Published online by Cambridge University Press: 07 December 2009
Kuhn's influence on feminist science studies and feminist theory of knowledge might well be understood as an example of the principle of unintended consequences. Kuhn's notions of theory-laden meaning and observation and of revolutionary science were embraced by feminist thinkers, who applied them in ways that seem their natural and logical extensions. Judging from remarks in later essays such as “The Trouble with the Historical Philosophy of Science,” Kuhn would have had serious reservations about these applications, as he had about many of those in science studies who took his views as a mandate to inquire into the social nature of scientific inquiry. Nevertheless, the power of his challenge to logical empiricist philosophy of science provided a philosophical basis for a wide range of critical approaches to the sciences.

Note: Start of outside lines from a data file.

DFT results

crystal, space group, system, functional, remark, result
ZrVSiGe, Pmm2, -, DFT-PBE, -, density of states within about 0.2 eV of the Fermi level 0.886 states/eV per atom
TaNb2N3, P-3m1, -, DFT-PBE, -, density of states within about 0.2 eV of the Fermi level 0.454 states/eV per atom
WC, Cmcm, -, LAK, -, density of states within about 0.2 eV of the Fermi level 0.391 states/eV per atom; mean Fermi velocity 7.702 10⁵ m/s
rock salt HfC, Fm-3m, "(001) biaxial strain, ε = +1%", PW91, -, "density of states within about 0.2 eV of the Fermi level 0.141 states/eV per atom; energy relative to the unstrained cell 4.306 meV/atom; mean in-plane stress, positive in tension 5.350 GPa"
Ti2ZrC3, I4/mmm, -, SCAN, -, density of states within about 0.2 eV of the Fermi level 0.124 states/eV per atom
Fe3CoPdNi, Cm, +2.4% uniaxial strain along [001], DFT-PBEsol, -, "density of states within about 0.2 eV of the Fermi level 0.869 states/eV per atom; spin polarisation near the Fermi level -57.36 %; largest spin moment on one atom 2.691 μB; energy relative to the unstrained cell 4.144 meV/atom; uniaxial stress, positive in tension 4.377 GPa"
InBSF4, F-43m, -, DFT-r2SCAN, doubtful, density of states within about 0.2 eV of the Fermi level 0.071 states/eV per atom
CuInS2, R-3m, -, revTPSS, doubtful, density of states within about 0.2 eV of the Fermi level 0.301 states/eV per atom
First-principles data

crystal & symmetry & functional & result \\
\hline
La3Ru2C2Br2 & Immm & a learned potential, which relaxed it where DFT didn't & MLIP-optimized volume 22.01 Å^3/atom; energy of formation from structural optimisation using only a machine-learning force field -0.806 eV/atom; energy above hull after MLIP-only relaxation 137 meV atom⁻¹ \\
WMoS4 & P-6m2 & r2SCAN+D4 with independent particles and r2SCAN+D4's gap & ε∞ (IPA) 10.94; polarization anisotropy of the absorption onset 0.71 eV \\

First-principles data

cubic manganese(111) (#225), film 14.0 angstroms in thickness / DFT (r2SCAN) (remark: doubtful) / surface energy per unit area 2.85 J m-2
monoclinic Sb4SSeTe4 (#6), 2D slab, 1-layer / HSE06@PBE / theoretical minimum direct band gap 1.225 eV
tetragonal AlIn (#123) / AM05 / theoretical band gap 0.00 eV
1T-tin diselenide (#164), 2D slab, 5-layer stack / PBE+D3 / EA 5.33 eV; vs experimental value: SnSe2 (P-3m1): electron affinity = 5.18 eV (n-type)
monoclinic Li3AlGa2S3Se3 (#8) / DFT (PBEsol) / E_form -0.94 eV per atom
cubic Ga3BAs4 (#215) / PBE0@PBE / theoretical band gap 1.81 eV
orthorhombic La2Ni2Ga3Al(100) (#65), film 10.6 angstroms in thickness / DFT (PBE) / mean nearest-neighbour distance 2.608 angstrom / height difference between the highest and lowest nuclei in the film 8.735 angstrom / closest atom–atom distance 2.363 angstrom
hexagonal Al3V3N8 (#174), neutral Va_N (next to 3 Al), 28-site supercell / DFT (PBE) (remark: doubtful) / DOS near EF (about ±0.4 eV) 0.210 states/eV per atom
tetragonal MgTaNbO6 (#113) / DFT (r2SCAN) / a-axis lattice constant 4.726 angstrom / lattice constant c 9.187 angstrom
rhombohedral MoSeTe (#160), 2D slab, 4-layer stack / PBE+D3(BJ) (remark: doubtful) / electron work function 5.39 eV
tetragonal Al2AsP (#115), neutral As_P, 32-site supercell / DFT (PBE) / theoretical largest eigenvalue gap in the neighborhood of the Fermi level 1.274 eV / theoretical gap between the highest occupied and lowest unoccupied levels 1.274 eV
rhombohedral TlBiSeTe (#160) / DFT-LDA / a-axis lattice constant 4.328 angstrom / lattice constant c 22.10 angstrom / calculated density 8.613 g/cm³ / mean nearest-neighbour distance 3.024 angstrom / closest atom–atom distance 2.973 angstrom
B2 MgSc (#221), neutral Mg_Sc, 32-site supercell / DFT (PBEsol) / DOS near EF (about ±0.4 eV) 1.073 states/eV per atom
NbS2 (P63/mmc), sheet, 1 layer / PBE+D3(BJ) / mean nearest-neighbour distance 2.474 angstrom / thickness excluding van der Waals radii 3.133 angstrom / a-axis lattice constant 3.316 angstrom
Ru2PSb (Pmn21), (100) surface, 4.7 Å film / DFT (PBEsol) / DOS near EF (about ±0.2 eV) 1.017 states/eV per atom
β-tin silicon (#141), neutral v_Si, 32-site supercell, all Δμ = 0 relative to the elemental phases / DFT (PBE) (remark: doubtful: it includes the strain energy of another functional's geometry) / E_f 0.92 eV; vs experimental value: Si (Fd-3m): vacancy formation energy = 3.85 eV (neutral vacancy)
2H-SiC (P63mc), (10-10) surface, 21.4 Å film, hydrogen-capped / PBE+D3(BJ) / ionisation energy 4.92 eV
monoclinic TiGeSi(001) (#15), film 10.8 angstroms in thickness / DFT (PBEsol) / mean nearest-neighbour distance 2.551 angstrom / height difference between the highest and lowest nuclei in the film 9.009 angstrom / closest atom–atom distance 2.477 angstrom
triclinic Sn2Ge4TeSe5 (#1) / SevenNet-l3i5 (machine-learned potential) / V/N 26.3 Å^3/atom
rhombohedral InScZnO4 (#160), neutral v_O (next to 3 In and 1 Zn), 28-site supercell / HSEsol / theoretical largest eigenvalue gap in the neighborhood of the Fermi level 2.153 eV / theoretical gap between the highest occupied and lowest unoccupied levels 2.153 eV
rutile HfO2 (P42/mnm), (001) surface, 8.0 Å film / HSE03 / theoretical minimum direct band gap 4.342 eV; vs experimental value: bulk HfO2 (phase not stated): smallest direct gap = 5.9 eV
CuAl4, (001) slab, approximately 12 Å thick, {311} in cubic notation / DFT (PBE) / electron work function 4.25 eV
tetragonal HfTiC2(110) (#123), film 6.7 angstroms in thickness / DFT (PBEsol) / surface energy per unit area 1.87 J m-2
chalcopyrite-type zinc germanium phosphide / DFT-LDA / largest normal-mode wavenumber at the simulation cell's Brillouin-zone center 394.9 cm⁻¹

With DD-r2SCANH with spin-orbit coupling, we obtain for hexagonal Tl3AsO4 (P6_3) a calculated energy band gap of 3.84 eV.
Calculations on cubic PtZnGa (F-43m) with r²SCAN yield a calculated energy band gap of 0.00 eV.
With r²SCAN, we obtain for trigonal Zr5AlC3H (P3m1) a calculated energy band gap of 0.00 eV.
With GGA-PBEsol, we obtain for Zr(SO4)(SeO3) (P3) a calculated energy band gap of 4.33 eV.
With r²SCAN, we obtain for rhombohedral Sn2SbCl (R-3m) a calculated energy band gap of 0.00 eV.
Calculations on triclinic Li3Sc(BO3)2 (P1) with HSE yield a calculated energy band gap of 6.71 eV.
Calculations on monoclinic Tl3SCl (C2/m) with HSE yield a calculated energy band gap of 0.72 eV.
Calculations on Cd7In2Te10 (C2) with DD-RSH-CAM with spin-orbit coupling yield a calculated energy band gap of 1.52 eV.
With GGA-PBEsol, we obtain for tetragonal SrMg2Al2 (I4/mmm) a calculated energy band gap of 0.00 eV.
Calculations on cubic Rb3Lu2(AsO4)3 (Ia-3d) with r²SCAN yield a calculated energy band gap of 3.82 eV.
Calculations on orthorhombic K3Si3B2O10Cl (P2_12_12) with HSE yield a calculated energy band gap of 6.88 eV.
With evGW0, we obtain for orthorhombic Zn2PCl (Pna2_1) a calculated energy band gap of 3.60 eV.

When The Structure of Scientific Revolutions burst upon the academic scene in the early 1960s, the second wave of feminism was in its earliest stages: identifying the forms of legal discrimination against women, challenging the cultural expectations of femininity, agitating for access to contraception and abortion, and rebelling against the second-class status accorded to women in the civil rights and antiwar movements. By the early 1970s, feminists in the academy had expanded the reach of feminism to analysis and critique of the research and scholarship that supported the discriminatory legal and social treatment of women. They argued that the traditional academic disciplines were guilty not only of professional discrimination in university admissions, hiring, and promotion, but also of scholarly discrimination.